But Frankie’s talent is touched by the gods, and it weaves him through the musical landscape of the twentieth century, from classical to jazz to rock and roll. Along the way, Frankie influences many artists: he translates Django Reinhardt, advises Little Richard, backs up  Elvis Presley, and counsels Hank Williams.

Frankie elevates to a rock star himself, yet his gift becomes a burden, as he realizes that he can actually affect people’s futures: his guitar strings turn blue whenever a life is altered. Overwhelmed by life, loss, and this power, he disappears for years, only to reemerge in a spectacular and mysterious farewell.

(Story synopsis from 2015 Harper Collins edition; cover image from goodreads.com)

Just as there’s music to be found in every note played, there is music in writing. It is Mitch Albom’s The Magic Strings of Frankie Presto that is able to bring these two things together. It’s as though I could hear Frankie’s music ringing through the pages as I read Albom’s story.

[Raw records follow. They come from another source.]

compound & functional & remark & gravimetric density [g cm⁻³] \\
\hline
amorphous Fe31Co29P26Ta14 & ML-r²SCAN & a learned potential made the glass & 9.26 \\
Ga0.16Si0.21Te0.63 glass & ML-r2SCAN+rVV10 & a learned potential made the glass & 4.68 \\
Si0.66Na0.22Sr0.08Y0.04O1.57 glass & ML-r2SCAN+rVV10 & a learned potential made the glass & 2.66 \\
Ge0.35Sb0.05Te0.35Se0.25 glass & ML-r2SCAN+rVV10 & a learned potential made the glass & 5.11 \\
Estimates, from a fitted model

For each compound: ML-estimated modulus of compression [GPa]; ML-estimated Debye temperature θ_D [K]
Zn3CaS3H2O14: 58 408
NdAl8Si4 (space group No. 139): 83 437
Mn2TaSbO8: 172 496
ordered Sn0.6Si0.4: 61 291
H9ReSr: 26.5 317
GdEr: 41.4 178
Ti4Pt2O: 220 318
RbRu2Bi2: 36.1 143
YFeP2: 114 436
LaNi2P0.1Ge1.9: 108 306
SrO6Te2: 92 319
YHoO3: 153 449
Rb2MnO3: 47.6 269
AsCoIn5: 66 213
Ca2Sb2Se6 (space group No. 14): 35.8 204
zinc monoiodide: 19.5 140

hexagonal Ce2Ho6In3NiAu8 in #187 by ML-r²SCAN => shear modulus 31.2 GPa
HfO2(110) (Pca2_1) with a Nb2AlC(0001) (P6_3/mmc) overlayer, coincidence cell 3 by ML-r2SCAN+rVV10 with HSE06 band edges (remark: this method failed a lab check) => φ_Bn 1.62 eV
BeCu on ZnO(000-1) by ML-r²SCAN => interfacial energy -2.57 J m⁻²
Ga10O14S in C2/m, O migration by the interstitial mechanism, path: the easiest by ML-r2SCAN on a learned potential's paths => activation energy for migration 0.88 eV
rhombohedral Cd5SeS4 in #160, terbium-for-cadmium substitution, optimal growth conditions for forming the defect by ML-r2SCAN+rVV10 with HSE06 band edges (remark: further charges may be stable) => energy of defect formation with the Fermi level at the gap centre 0.48 eV
CaHfO3/SrZrO3 on SrSnO3(001) by an ML model of a dielectric-dependent hybrid with spin–orbit coupling (remark: this method failed a lab check) => conduction-band offset (SrZrO3 minus CaHfO3) -0.80 eV
monoclinic barium palladium oxide (Ba8Pd8O21) in #6 by ML-HSE06 => predicted band gap E_g 2.02 eV
glassy Se37Hf36Te27 by ML-r²SCAN (remark: a learned potential made the glass) => static dielectric constant ε_0 19.6
orthorhombic Cs6TlCd7Ga8Sb25 in #33 by ML-r²SCAN => hole effective mass 0.58 mₑ
orthorhombic potassium rhenium oxide (KReO4) in #62 by ML-r²SCAN => high-frequency dielectric constant ε_∞ 2.60
FeTiPO6 in P42nm, (100) surface, from the bulk band edges by ML-r2SCAN+U => ionization potential 8.32 eV
amorphous Te64Zn23Hf13 oxide by ML-r2SCAN+rVV10 (remark: a learned potential made the glass) => elastic modulus 54 GPa
Ca4Ir7As6 in Im-3m, (411) surface by ML-r²SCAN => surface formation energy 1.14 J m⁻²
ordered inverse spinel Zn2TiO4, neutral titanium monovacancy, Ti-rich by ML-r²SCAN => formation energy E_f 13.89 eV
Si(001)/YSb interface, with segregated Sr by ML-r2SCAN with HSE06 band edges (remark: this method failed a lab check) => φ_Bn 0.32 eV
crystalline Hf3Tl on amorphous ZrO2 with 2 O/nm² between them by ML-r²SCAN (remark: a learned potential made the glass) => work of separation W_sep without relaxation 4.16 J m⁻²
Formula & Symmetry & Method & Remark & R2SCAN gap with the coupling [eV] \\
\hline
Ga3Ag7Hg3AuF25 & R3 & ML-r²SCAN+SOC & - & 0.67 \\
Nd3AsTe3 & R3c & ML-r²SCAN+SOC & 4f levels left out & 0.58 \\
Zn2LaRbSe4 & P2/m, #10 & ML-r²SCAN+SOC & - & 1.82 \\
SrMg3SiH4 & Cm, #8 & ML-r²SCAN+SOC & - & 1.34 \\
LuSc15W16N48 & R3, #146 & ML-r²SCAN+SOC & - & 1.65 \\
CeTl4In2P2S12 & P-42c, #112 & ML-r²SCAN+SOC & - & 0.76 \\
LiZrON & Cmcm, #63 & ML-r²SCAN+SOC & - & 2.05 \\
C9H9N3O6AgS2V & P-1, #2 & ML-r²SCAN+SOC & - & 1.61 \\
TaSb₃O₈ (space group Pc) | ML-HSE06 | predicted energy band gap: 3.49 eV
KLiO₂ (potassium lithium oxide) (space group Cmme) | ML-G0W0 with spin-orbit coupling | predicted energy band gap: 6.38 eV
C16H19CrS2 (space group P-1) | ML-HSE06 | predicted energy band gap: 2.85 eV
Be₃PdTe₄ (beryllium palladium telluride) (space group P4̄m2) | ML-G0W0 with spin-orbit coupling | predicted energy band gap: 1.29 eV
ScCl₃F (space group P2₁/c) | ML-HSE06 | predicted energy band gap: 3.81 eV
SrBeO₄ (space group C2) | ML-HSE06 | predicted energy band gap: 5.32 eV
HfSc₃Fe₈ intermetallic (space group R3m) | ML-HSE06 | predicted energy band gap: 0.00 eV
LuNi2CuZn2 (space group Cmmm) | ML-HSE06 | predicted energy band gap: 0.00 eV
MnAg₂GeS₄ (space group I4̄) | ML-HSE06 | predicted energy band gap: 2.29 eV
SbF₃ (Swarts reagent) (space group Fd3̄m) | ML-HSE06 | predicted energy band gap: 5.88 eV
Ba₇Mg intermetallic (space group Fm3̄m) | ML-HSE06 | predicted energy band gap: 0.00 eV
K₂GdF₆ (potassium gadolinium fluoride) (space group P6̄2m) | ML-HSE06 | predicted energy band gap: 0.00 eV
Ag2NO3 (space group P21/m) | ML-HSE06 | predicted energy band gap: 2.22 eV
Sm₃Rh₂Ge₃ (samarium rhodium germanide) (space group Cmcm) | ML-HSE06 (remark: 4f levels left out) | predicted energy band gap: 0.00 eV
KCu₂TaS₄ (potassium copper tantalum sulfide) (space group P2₁/c) | an ML model of an optimally tuned hybrid with spin-orbit coupling | predicted energy band gap: 3.54 eV
Cd₃Zn₁₁Te₁₄ (cadmium zinc telluride) (space group P4̄m2) | ML-HSE06 | predicted energy band gap: 1.96 eV
K₃AuO₂ (potassium gold oxide) (space group Pmn2₁) | ML-evGW0 | predicted energy band gap: 4.37 eV
InBr₃O₉ (space group R3̄) | ML-HSE06 | predicted energy band gap: 5.29 eV
CdNb₂O₁₁V₂ (space group C2/c) | ML-HSE06 | predicted energy band gap: 3.76 eV
TlNb₃Na₂Rb₃S₁₅ (space group P1̄) | ML-HSE06 | predicted energy band gap: 1.89 eV
Al₂CuLi₃O₄F₂ (space group P1) | ML-HSE06 | predicted energy band gap: 3.65 eV
Mg₁₀VO₁₂ (magnesium vanadium oxide) (space group C2) | ML-HSE06 | predicted energy band gap: 2.95 eV
In₁₀Mg₁₃Ca₄Sb₂Se₃₇ (space group P4̄) | ML-HSE06 | predicted energy band gap: 1.34 eV
K₂LuIrO₆ (potassium lutetium iridium oxide) (space group Fm3̄m) | ML-HSE06 | predicted energy band gap: 0.00 eV
Sr₂MnPdO₆ (strontium manganese palladium oxide) (space group I4/m) | ML-HSE06 | predicted energy band gap: 0.51 eV
Ge₂₇H₂₆O₅Te (space group P1) | ML-HSE06 | predicted energy band gap: 2.25 eV
Sr₁₀Sn₁₀Bi₃Sb₂ (strontium tin bismuth antimonide) (space group C2) | ML-HSE06 | predicted energy band gap: 0.00 eV
BaLaCuO2(BO3) (space group P4bm) | ML-HSE06 | predicted energy band gap: 2.73 eV
Ag₃Ga₂LaP₂S₁₁ (space group C2/c) | ML-HSE06+D3 | predicted energy band gap: 3.08 eV
BeMg₃Te₄As₃P (space group R3̄) | ML-HSE06 | predicted energy band gap: 1.86 eV
Ti₃₀H₃₀Dy₂N₂O₁₆ (space group P1̄) | ML-HSE06 (remark: 4f levels left out) | predicted energy band gap: 0.00 eV
AsN₅S₃F₂ (space group R3m) | ML-HSE06 | predicted energy band gap: 3.49 eV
Surrogate-model predictions for possibly hypothetical materials (not first-principles results)

ML-r2SCAN meta-GGA predicts that tetragonal YNiPb3 in #139 has a plasma energy ħω_p of 4.10 eV. ML-r2SCAN meta-GGA gives tetragonal TiFe6Ge in #123 a plasma energy ħω_p of 4.03 eV. ML-r2SCAN meta-GGA gives Sc5ZnInB2Ir3Ru4 in Pmm2 a plasma energy ħω_p of 3.64 eV. ML-r2SCAN meta-GGA predicts that Sc4V6W25 in P6322 has a plasma energy ħω_p of 3.27 eV. ML-r2SCAN meta-GGA predicts that hexagonal SnNbS2 in #187 has a plasma energy ħω_p of 4.16 eV. ML-r2SCAN meta-GGA predicts that tetragonal CaY3Ta6Al3InCo2 in #119 has a plasma energy ħω_p of 2.30 eV. ML-r2SCAN meta-GGA predicts that cubic V6NbGe in #200 has a plasma energy ħω_p of 2.85 eV. ML-r2SCAN meta-GGA predicts that RhPt2Co5 in P-31m has a plasma energy ħω_p of 5.76 eV.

# Predictions of a model fitted to DFT for real and hypothetical materials (not calculations)

We ran ML-DFT-HSE06 on Al on Sn's site in BeSnP2 (I-42d) (remark: further charges may be stable) and found that its acceptor ionization energy (0/-) is 0.0 eV.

Approximate values from a learned model for possibly hypothetical materials (not simulated directly).

At the ML-r2SCAN+rVV10 level, non-crystalline Sn16.7Ga10.4Zn5.9Hf4.1O63 (remark: a learned potential made the glass) shows a formation energy of -2.03 eV/atom.

At the ML-r2SCAN+rVV10 level, non-crystalline germanium-antimony-tellurium-selenium (51 at.% Ge, 5 at.% Sb, 29 at.% Te and 15 at.% Se) (remark: a learned potential made the glass) shows a formation energy of 0.03 eV/atom.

formula & symmetry & functional & remark & top optical phonon [cm⁻¹] \\
\hline
Na9ZrCrI3O7 & P3m1 & ML-r2SCAN & without LO-TO splitting & 723 \\
TlSb3O8 & P-3 & ML-HSEsol & without LO-TO splitting & 816 \\
Mg3Cd3As4P2 & P-62m & ML-r²SCAN+rVV10 & without LO-TO splitting & 369 \\
molybdenum trioxide & P21/c & ML-r²SCAN+rVV10 & without LO-TO splitting & 1040 \\
V3Ta2N5 & R-3m & ML-r2SCAN & without LO-TO splitting & 644 \\
InOsO4 & P2/c & ML-r2SCAN & without LO-TO splitting & 779 \\
CdBO2(OH) & P21/c & ML-HSE06 & without LO-TO splitting & 3278 \\
Li2AcPO & Cmcm & ML-HSE06 & without LO-TO splitting & 548 \\
ordered Ta0.5Nb0.5Se2 & P-6m2 & ML-r2SCAN & without LO-TO splitting & 294 \\
In4Ta4MoSe10 & P-3m1 & ML-r2SCAN & without LO-TO splitting & 278 \\
Na2PbP2O7 & P-1 & ML-r2SCAN & without LO-TO splitting & 1168 \\
In6Sb2RuO18 & P-6 & ML-r2SCAN & without LO-TO splitting & 768 \\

Estimates, from a fitted model

Columns: ML-estimated index of refraction; ML-estimated thermal conductivity [W/mK]
InAuO3 [Pbca]: 2.41 7.4
Ba₃La₄O₉: 2.01 1.39
SnBaO₂: 2.25 1.99
CuIF: 2.55 1.76
Li2Ag4AsClO4: 2.04 0.67
Pr4Pt3O12: 2.45 3.77
Sr₃Cr₂(SiO₄)₃: 1.84 3.70
TlGa(CN)₄ [#88]: 1.64 2.07
Dy₂Si₂H₄O₉: 1.73 2.16
Si(Sb₃O₅)₄: 2.25 1.43
Ba₃In₂N₆H₆O₁₈: 1.68 1.22
BaIn4Se7: 2.65 0.56
KHg2TlO3F2: 2.03 1.31
Ba3Ca2(OH)12: 1.63 2.18
MnAgF₃: 1.60 1.72
NH₄ZnF₃: 1.46 1.86
In₂(MoO₄)₃ [#148]: 1.77 3.55
LiCu₂I₅: 2.28 0.85
Si₀.₄Mg₀.₆: 4.42 5.8
AsBe4KO7: 1.61 3.50
Mg2SiS4 [Pnma]: 2.16 2.36
RbAlSiO4: 1.54 2.46
Cs₀.₇₅K₀.₂₅Cl: 1.59 0.75
Rb₂Ba₂S₃O₁₂: 1.58 1.23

Ti2PdPtC in P-1 was studied in ML-r2SCAN, where its interband ε_2 at 3 eV equals 16.9. BiMnTe in P2₁/c, #14 was studied in ML-r2SCAN+rVV10, where its interband ε_2 at 3 eV equals 14.7. Within ML-r2SCAN, Hf₄Pd₃N₈ in Pc, #7 is found to have an interband ε_2 at 3 eV of 8.3. Sr₂IrAgC in P4/mmm, #123 was studied in ML-r2SCAN, where its interband ε_2 at 3 eV equals 7.46. CaSeSi₂ in Cmcm, #63 was studied in ML-r2SCAN, where its interband ε_2 at 3 eV equals 8.9. Sr2Cu5Bi4 in Fmmm was studied in ML-r2SCAN, where its interband ε_2 at 3 eV equals 14.0. Sr₃Ca₃Al₅W in P2, #3 was studied in ML-r2SCAN, where its interband ε_2 at 3 eV equals 8.6. La₄AuTi₂S in P2/m, #10 was studied in ML-r2SCAN, where its interband ε_2 at 3 eV equals 9.1. Sc₄Pd₁₅P in P4/mmm, #123 was studied in ML-r2SCAN, where its interband ε_2 at 3 eV equals 19.3. Within ML-r2SCAN, Sr₃NbRu₂ in P4/mmm, #123 is found to have an interband ε_2 at 3 eV of 9.3. La₂NiGe in P2₁/m, #11 was studied in ML-r2SCAN, where its interband ε_2 at 3 eV equals 12.5. Within ML-r2SCAN, MgSn12Pd3 in Imm2 is found to have an interband ε_2 at 3 eV of 13.0.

## amorphous Cu57Si43 oxynitride with 31% N
ML-r²SCAN results
remark: a learned potential made the glass
static relative permittivity ε_r: 9.3

## amorphous (ZnO)0.418(MgO)0.357(SnO2)0.204(Al2O3)0.02
ML-r²SCAN results
remark: a learned potential made the glass
static relative permittivity ε_r: 12.4

## amorphous Zn63S20Ga10P7 oxide
ML-r²SCAN results
remark: a learned potential made the glass
static relative permittivity ε_r: 9.8

## amorphous (MgO)0.72(SiO2)0.222(Al2O3)0.058
ML-r²SCAN results
remark: a learned potential made the glass
static relative permittivity ε_r: 8.7

## amorphous Ge44Si56
ML-r²SCAN results
remark: a learned potential made the glass
static relative permittivity ε_r: 17.0

## amorphous Ti0.6Sc0.2Al0.2O1.137N0.442
ML-r²SCAN results
remark: a learned potential made the glass
static relative permittivity ε_r: 25.6

## amorphous W0.67Ba0.19Al0.14O0.918N0.995
ML-r²SCAN results
remark: a learned potential made the glass
static relative permittivity ε_r: 15.2

## amorphous Si0.66Ta0.22B0.12O0.559N0.994
ML-r²SCAN results
remark: a learned potential made the glass
static relative permittivity ε_r: 9.7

Crystal  Space group  Method  Least unscreened plasma energy over polarisations [eV]
Fe3In  Pmmn  ML-r2SCAN  4.74
tetragonal Sc2Pd7InP3  I-4m2, tetragonal  ML-r2SCAN  1.62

Within ML-r²SCAN+rVV10, LiMgZrSi [F-43m] is found to have a shear modulus of 46.9 GPa.
Au6BaCu4Sn12Zn2 [#204] was studied in ML-r2SCAN meta-GGA, where its shear modulus equals 25.6 GPa.
the Ta-Nb-W-Mo compound Ta2NbW2Mo4 [#111] was studied in ML-r2SCAN meta-GGA, where its shear modulus equals 112 GPa.
Ba24CO36Zr5 [#147] was studied in ML-r2SCAN meta-GGA, where its shear modulus equals 35.7 GPa.
K3ReO2(CF)4 [P-1] was studied in ML-r2SCAN meta-GGA, where its shear modulus equals 8.2 GPa.
Within ML-r²SCAN+U, the zirconium ruthenium oxide Zr26RuO54 [#225] is found to have a shear modulus of 105 GPa.
Within ML-r2SCAN meta-GGA, the nickel beryllium silicide Ni4Be3Si [#166] is found to have a shear modulus of 78 GPa.
Cl2NiS4W2 [#164] was studied in ML-r²SCAN+rVV10, where its shear modulus equals 31.2 GPa.
Within ML-r2SCAN meta-GGA, Ti8AgAl2Pb4F4 [Pm] is found to have a shear modulus of 28.9 GPa.
the Sc-Rh-In compound Sc4RhIn3 [#123] was studied in ML-r2SCAN meta-GGA, where its shear modulus equals 38.3 GPa.
Ga2Ge3S8Sc24Te9 [#1] was studied in ML-r²SCAN+rVV10, where its shear modulus equals 51 GPa.
the zirconium ruthenium oxide Zr31RuO64 [#111] was studied in ML-DFT (PBEsol), where its shear modulus equals 68 GPa.
Within ML-r²SCAN+rVV10, Cd6AsPI6 [C2] is found to have a shear modulus of 8.7 GPa.
the Y-Mo-Zn compound Y3Mo2Zn [#123] was studied in ML-r2SCAN meta-GGA, where its shear modulus equals 33.1 GPa.
the Eu-Pt-Au-Al compound EuPtAuAl5 [#38] was studied in ML-r2SCAN meta-GGA, where its shear modulus equals 58 GPa.
NaIn2Te4 [P2/m] was studied in ML-r2SCAN meta-GGA, where its shear modulus equals 10.0 GPa.
Within ML-r2SCAN meta-GGA, the Ti-Rh-Zn-In compound TiRhZnIn [#216] is found to have a shear modulus of 32.1 GPa.
Within ML-r2SCAN meta-GGA, the Y-Al compound Y8Al [#139] is found to have a shear modulus of 23.6 GPa.
Within ML-r2SCAN meta-GGA, the yttrium titanium germanide YTiGe3 [#194] is found to have a shear modulus of 63 GPa.
Within ML-r²SCAN+rVV10, BiClI4 [#91] is found to have a shear modulus of 4.87 GPa.
Ba26O25 [Pmmm] was studied in ML-r2SCAN meta-GGA, where its shear modulus equals 31.7 GPa.
Y6MoO12 [R-3] was studied in ML-r2SCAN meta-GGA, where its shear modulus equals 72 GPa.
the calcium germanide Ca9Ge5 [#176] was studied in ML-r2SCAN meta-GGA, where its shear modulus equals 27.2 GPa.
Within ML-r²SCAN+rVV10, the Ca-Bi-Ru-Au compound Ca4Bi7RuAu4 [#189] is found to have a shear modulus of 17.0 GPa.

# Approximate values from a learned model for materials that may not exist (not simulated directly)

Formula, Space group, Method, Hole density of states mass [m_e]
KPbBr4, P-1, ML-r2SCAN+U+rVV10, 6
Fe2Cu4Si2Ge4O17, P-1, ML-r2SCAN+U, 13
GaAlVF6, C2, ML-r2SCAN+U, 25
RbCuUS3, Cmcm, ML-r2SCAN+rVV10, 6
LiAs2O6, C2/m, ML-r2SCAN meta-GGA, 6
SrPaO2(NpO3)2, C2/m, ML-r2SCAN+rVV10, 6
ordered K1.5Rb0.5CrO4, C2/c, ML-r2SCAN meta-GGA, 13
C11H10Cu2I2N2O, P-1, ML-r2SCAN+rVV10, 9
TaPO2F6, P42mc, ML-r2SCAN+rVV10, 13
ordered K1.5Na0.5ZnH4, P-3m1, ML-r2SCAN meta-GGA, 4
RaFe2(V2O7)2, P21, ML-r2SCAN+U, 10
C12H14GeO7As2, C2/c, ML-r2SCAN+rVV10, 9
C10H8FPO4, P-1, ML-r2SCAN+rVV10, 9
Rb2CN2 (rubidium cyanamide), Immm, ML-r2SCAN+rVV10, 4
Mg3Cd3GeTe3Se4, R3m, ML-r2SCAN+rVV10, 2.0
K2(H3PO4)(SO4), Pc, ML-r2SCAN meta-GGA, 20
K2PaN12O13F5, P-4m2, ML-r2SCAN+rVV10, 11
SrVO3At, C2/m, ML-r2SCAN meta-GGA, 4
Li2PdF4, P21/c, ML-r2SCAN meta-GGA, 10
C7H11LaO4, P21, ML-r2SCAN+rVV10, 7
O6H14N2, P21/c, ML-r2SCAN+rVV10, 12
B11H10N4O3S2, P-1, ML-r2SCAN+rVV10, 6
C26H29FO6, P1, ML-r2SCAN+rVV10, 11
ThNBr (thorium nitride bromide), P4/nmm, ML-r2SCAN meta-GGA, 3.7
RbNaSnO3, Aem2, ML-r2SCAN meta-GGA, 8
K6SbAsS8, Imm2, ML-r2SCAN+rVV10, 5
PdSF6, R-3, ML-r2SCAN meta-GGA, 6
CsTbNiO4, P-3m1, ML-r2SCAN meta-GGA, 6
C3H7N3O3Se, P21/c, ML-r2SCAN+rVV10, 8
KRbBaCrF12, P4mm, ML-r2SCAN meta-GGA, 12
LaNa3Cl12, R-3c, ML-r2SCAN meta-GGA, 9
In3MnTh7Cl20, R-3c, ML-r2SCAN+rVV10, 5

# Values estimated by a neural network for known or invented materials

Task: estimate the ML-r²SCAN+rVV10 result for the (116) surface of MgSn2As2 (space group I41/amd).
Answer: work function Φ 4.59 eV

Task: estimate the ML-DFT (r2SCAN) result for largely disordered BeTa on amorphous Al2O3 with 4.5 O/nm² between them (remark: a learned potential made the glass).
Answer: work of separation W_sep without relaxation 2.61 J/m^2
{"compound": "amorphous Sb32S44Nb24", "method": "ML-r²SCAN+rVV10", "remark": "a learned potential made the glass", "dens. [g cm⁻³]": 4.90}
{"compound": "amorphous Te0.52Mg0.48O1.52", "method": "ML-r²SCAN+rVV10", "remark": "a learned potential made the glass", "dens. [g cm⁻³]": 4.77}
{"compound": "amorphous Hf6Ta6Te88", "method": "ML-r²SCAN+rVV10", "remark": "a learned potential made the glass", "dens. [g cm⁻³]": 6.01}
{"compound": "amorphous Ge10Sb13Se77", "method": "ML-r²SCAN+rVV10", "remark": "a learned potential made the glass", "dens. [g cm⁻³]": 4.55}
{"compound": "amorphous Fe74P14Ta12", "method": "ML-r2SCAN", "remark": "a learned potential made the glass", "dens. [g cm⁻³]": 8.94}
{"compound": "amorphous Sn0.68Al0.2Si0.12O1.9", "method": "ML-r²SCAN+rVV10", "remark": "a learned potential made the glass", "dens. [g cm⁻³]": 5.57}
{"compound": "amorphous Mg0.74La0.26O1.13", "method": "ML-r²SCAN+rVV10", "remark": "a learned potential made the glass", "dens. [g cm⁻³]": 4.23}
{"compound": "amorphous Co45Fe30B25", "method": "ML-r2SCAN", "remark": "a learned potential made the glass", "dens. [g cm⁻³]": 7.83}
Neural-network predictions for real and hypothetical materials (not first-principles results).

[ML-r2SCAN+rVV10 with HSE06 band edges] K(110)/rutile-type TiO2(101): Schottky barrier to the conduction band = 0.22 eV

At the ML-HSE06 with spin-orbit coupling where it matters, over all directions level, MgZrN$_{2}$ (space group P6$_{3}$/mmc) shows a mean electron mass of 0.49 electron masses.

* C2H5O6P in No. 14: ML-r2SCAN+rVV10 shifted to the HSE06 gap onset of direct absorption at 1 per μm 7.34 eV
* Ca2In2O5 in No. 46: ML-r2SCAN shifted to the HSE06 gap onset of direct absorption at 1 per μm 3.40 eV
* K8RbAg2Cl11 in No. 1: ML-r2SCAN+rVV10 shifted to the HSE06 gap onset of direct absorption at 1 per μm 5.43 eV
* Cs3K3Si4Te12 in P-6: ML-r2SCAN+rVV10 shifted to the HSE06 gap onset of direct absorption at 1 per μm 2.00 eV
* Mn2Sn3O8 in C2/m: ML-r2SCAN+U shifted to the HSE06 gap onset of direct absorption at 1 per μm 3.42 eV
* Na3Sc3TcO8 in No. 166: ML-r2SCAN shifted to the HSE06 gap onset of direct absorption at 1 per μm 3.71 eV
* Na4InAs3C2N6 in No. 9: ML-r2SCAN shifted to the HSE06 gap onset of direct absorption at 1 per μm 3.32 eV
* Al2Ga2BiS7 in No. 2: ML-r2SCAN+rVV10 shifted to the HSE06 gap onset of direct absorption at 1 per μm 2.58 eV
* HgV2O6 in C2/m: ML-r2SCAN shifted to the HSE06 gap onset of direct absorption at 1 per μm 3.60 eV
* Zn2(SO3)F2 in Pnma: ML-r2SCAN shifted to the HSE06 gap onset of direct absorption at 1 per μm 6.37 eV
* rubidium ruthenate(VI) (Rb2RuO4) in No. 14: ML-r2SCAN shifted to the HSE06 gap onset of direct absorption at 1 per μm 2.76 eV
* PoTeRh2Br2 in No. 121: ML-r2SCAN+rVV10 shifted to the HSE06 gap onset of direct absorption at 1 per μm 1.37 eV
* Tl6Sc4O9 in P-1: ML-r2SCAN shifted to the HSE06 gap onset of direct absorption at 1 per μm 2.36 eV
* C11H10CuN4S5 in No. 2: ML-r2SCAN+rVV10 shifted to the HSE06 gap onset of direct absorption at 1 per μm 1.83 eV
* FrKGeF6 in No. 218: ML-r2SCAN shifted to the HSE06 gap onset of direct absorption at 1 per μm 8.83 eV
* TlPbGaF6 in P312: ML-r2SCAN shifted to the HSE06 gap onset of direct absorption at 1 per μm 5.83 eV
* ZnSnGeO5 in No. 15: ML-r2SCAN shifted to the HSE06 gap onset of direct absorption at 1 per μm 4.08 eV
* BeH2I4 in No. 12: ML-r2SCAN+U+rVV10 shifted to the HSE06 gap onset of direct absorption at 1 per μm 3.92 eV
* Zr3GaO7 in No. 2: ML-r2SCAN shifted to the HSE06 gap onset of direct absorption at 1 per μm 2.18 eV
* calcium diiodide (CaI2) in No. 62: ML-r2SCAN shifted to the HSE06 gap with spin–orbit coupling onset of direct absorption at 1 per μm 4.76 eV
* Sr2SnS5 in No. 18: ML-r2SCAN+rVV10 shifted to the HSE06 gap onset of direct absorption at 1 per μm 2.38 eV
* lanthanum orthoniobate (LaNbO4) in No. 88: ML-r2SCAN shifted to the HSE06 gap onset of direct absorption at 1 per μm 5.95 eV
* Er2Cu2O7 in No. 227: ML-r2SCAN+U shifted to the HSE06 gap onset of direct absorption at 1 per μm 1.59 eV
* Ca4SbAsI2 in No. 10: ML-r2SCAN shifted to the HSE06 gap with spin–orbit coupling onset of direct absorption at 1 per μm 1.95 eV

Mitch Albom always seems to have the wonderful ability of drawing the reader in to the heart of his stories. What made The Magic Strings of Frankie Presto even more interesting, in my opinion, was the use of narration by Music. By having the voice of a specific talent talk about the main character, Frankie, and take us through his life we are able to get a better, truer sense of who Frankie was a person. Even through Music loved Frankie, Music is also able to view Frankie exactly as he was: with all of his gifts and faults.

As Music takes us through the stories, they are all connected through one thought: “Everyone joins a band in this life.” Albom was rather genius in the way he is able to construct Frankie Presto’s remarkable history. Albom was able to weave Presto’s existence into the real history of the twentieth century music scene. Presto was there with Elvis; he toured with Duke Ellington; Frankie inspired Little Richard; he taught Ingrid Michaelson. In many different ways, Frankie Presto played in many different bands – he had a part in the creation of different types of music, music that would become the landscape for many generations to explore. It is with the help of his magic strings that Frankie is able to influence more than he realizes.

But as it was stated, “everyone joins a band in this life,”and Frankie’s most important band became the one he formed with the love of his life, Aurora. Frankie and Aurora’s love story could have been a story on it’s own, but it become so much more powerful in the context of Frankie’s gift of music. It is this relationship that means the most to him, and so becomes the inspiration for many of the things that he does and the decisions that he makes.

Mitch Albom once again created a masterpiece that speaks directly to the heart of the reader. With The Magic Strings of Frankie Presto, Albom shows how our talents hold power not only ourselves, but those that we come in contact with. Our talents can influence others whether we realize it or not, and it is these bonds which are formed that are the true magic.